The way most people play the game is by using “2-moves.” You flip over an unknown card and try to match it with one you have seen. If you cannot make a match, you then flip over a 2nd unknown card searching for a match.
Sometimes it is smarter to make a “1-move.” You flip over an unknown card and try to match it with one you have seen. If you cannot make a match, you flip over a known card that is not a match. In other words, a 1-move has a maximum of 1 unknown card turned up.
There is also the “0-move,” where you flip over 2 known cards that do not match! That is, you flip over 0 unknown cards. This amounts to passing on your turn. There are positions of the game where both players prefer a 0-move to avoid making a mistake and revealing a card location to the opposing player. The game essentially ends in a draw since no player wants to flip over an unknown card.
Example: 3 pairs of cards, 1 known
I show this in the video better, but let me try to explain it in text.
Suppose you have 3 pairs cards A, A, B, B, C, C shuffled on a table. You know the first card is an A. You flip over the second card as B. What is your best move?
Most of us would search the remaining 4 cards to find a match for B. This is a 2-move. What is the conditional expected value of completing a 2-move? There are 3 cases to consider.
–In 2/4 cases you get a C card and lose your turn. Now your opponent knows the location of A, B, and C, and each of the remaining cards will match. So your opponent will easily run the table and make 3 pairs. This is a disaster for you. Your expected value is -3.
–In 1/4 cases you get a B, so you get 1 point for sure. Then you are left with 4 cards, of which you know the location of one A. The value to the game will be X.
–In 1/4 cases you get the other A. You lose your turn, and you have guaranteed your opponent pairs the A cards (-1 to you). Then your opponent has 4 cards, of which he knows the location of one B. The value to the game will be -X since this is the mirror situation of the last case, but your opponent is playing.

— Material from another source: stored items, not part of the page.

O -4.653 -4.598 8.097
Mn -6.201 -3.057 8.079
Mn -3.089 -3.065 8.126
O -1.548 -1.47 8.062
O -4.626 -1.478 8.188
O -6.316 -6.11 10.164
O -3.13 -5.997 10.155
O -6.012 -2.964 10.203
Mn -4.621 -1.466 10.204
Co -7.746 -4.586 10.314
Co -4.655 -4.565 10.31
O -3.05 -3.066 10.318
Mn -1.567 -1.476 10.259
O -4.659 -1.444 12.04
Co -6.173 -3.093 12.331
O -1.286 -1.492 12.3
Mn -3.059 -6.002 12.378
O -4.751 -4.603 12.404
O -7.812 -4.432 12.395
Co -3.027 -2.963 12.645
Mn -2.966 -0.239 12.887
O -3.181 -1.936 14.025

A (10-14) slab with O added as an adsorbate (Co8Mn8O17), relaxed in r2SCAN+U with the first 8 atoms held:
33
Lattice="-6.1819 0 0 -3.0909 -6.1153 0 0 0 20.8679" pbc="T T F"
Mn -7.733 -4.593 5.927
Mn -4.642 -4.593 5.931
O -6.187 -3.011 5.9
O -3.096 -3.012 5.9
O -6.181 -0.026 5.949
Co -4.644 -1.522 5.964
Co -1.551 -1.523 5.964
O -3.09 -0.026 5.952
Co -6.203 -6.087 8.1
Co -3.091 -6.091 8.086
O -7.744 -4.602 8.103
O -4.637 -4.602 8.104
Mn -6.174 -3.054 8.087
Mn -3.107 -3.048 8.091
O -4.642 -1.459 8.057
O -1.551 -1.472 8.203
O -6.229 -6.043 10.205
O -6.129 -3.078 10.212
O -2.939 -2.961 10.239
Mn -1.545 -1.497 10.233
O -0.156 -0.031 10.191
Co -4.646 -4.574 10.278
Co -7.709 -4.533 10.271
Mn -4.616 -1.514 10.289
O -1.524 -1.5 12.11
O -7.665 -4.562 12.309
O -4.624 -4.546 12.344
Mn -3.077 -6.035 12.447
Co -6.156 -3.063 12.365
O -4.747 -1.493 12.37
Mn -3.119 -0.019 12.471
Co -3.074 -3.046 12.743
O -2.841 -2.669 14.346

A (10-14) slab with O2H added as an adsorbate (Co8HMn8O18, net moment 1 μB), relaxed in r2SCAN+U with the first 8 atoms held:
35
Lattice="-6.1819 0 0 -3.0909 -6.1153 0 0 0 20.8679" pbc="T T F"
Mn -7.733 -4.593 5.927
Mn -4.642 -4.593 5.931
O -6.187 -3.011 5.9
O -3.096 -3.012 5.9
O -6.181 -0.026 5.949
Co -4.644 -1.522 5.964
Co -1.551 -1.523 5.964
O -3.09 -0.026 5.952
Co -6.195 -6.091 8.09
Co -3.081 -6.089 8.088
O -7.729 -4.597 8.099
O -4.64 -4.608 8.1
Mn -6.165 -3.051 8.089
Mn -3.115 -3.052 8.102
O -4.639 -1.456 8.058
O -1.55 -1.483 8.215
O -6.12 -6.092 10.185
O -3.132 -6.061 10.173
Co -7.726 -4.539 10.239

The second and third cases have opposite expected values so they net to 0.
The expected value of a 2-move is therefore (2/4)(-3) = -1.5.
This is not good: you are expected to make 1.5 fewer pairs than your opponent.
What if you did a 1-move instead? You give up your turn by flipping over the A. Now your opponent has 6 cards and knows the location of one A and one B.
What’s the conditional expected value?
–In 2/4 cases your opponent matches either the A or the B, so it’s a -1 to you. Then the game has 4 cards, of which one is still known. I will skip the details, but there is a 2/3 chance your opponent makes both of these (-2), and then a 1/3 chance they mess up so you make these (+2).
–In 2/4 cases your opponent gets a C. If the opponent uses a 1-move, then you will run the table and get all 3. So instead the opponent will use a 2-move and hope to find the other C card. There is a conditional 1/3 chance of that, and then the opponent runs the table (-3). There is also a conditional 2/3 chance of messing up, in which case you run the table (+3).
The expected value is therefore:
(2/4)[-1 + (2/3)(-2) + (1/3)(+2)] + (2/4)[(1/3)(-3) + (2/3)(3)] = -1/3 = -0.333…
A 1-move is actually better! Your loss is -0.333 versus that of a 2-move which is -1.5.
Optimal strategy
The game has been solved by computer (Zwick and Paterson 1993). The optimal strategy is defined in terms of the pairs of cards n and the number of known cards k. Here is how to decide which move to make.
Play a 2-move if k = 0 (there is no other choice) or if n + k is odd. There is one special case exception: for n = 6 and k = 1 you should do a 1-move.
Play a 1-move if k ≥ 1 and n + k is even. Also do a 1-move for n = 6 and k = 1.
Play a 0-move if n + k is odd and k ≥ 2(n + 1)/3. This happens when the number of known cards is relatively large to the number of pairs. The intuition is you don’t want to risk flipping a card since you might make a mistake and your opponent will then make many pairs. An example is if you have 5 pairs and there are 4 known cards.
Playing first or second?
The paper also analyzed the expected value to the game.
If n is 1, 6, or an odd number 7 or larger, it is best to go first. The expected value to the first player is about 1/(4n + 2).
Otherwise, it is best to go second. If n is 2, 3, 4, 5, or an even number 8 or larger, it is best to go first. The expected value to second player is about 1/(4n – 2).
This is a zero sum game, so the expected value to the other player is the negative value.
Note the expected value is roughly 1/(4n). A fair game has a value of 0 to both players, so the game of memory is almost fair with a slight edge to one of the players.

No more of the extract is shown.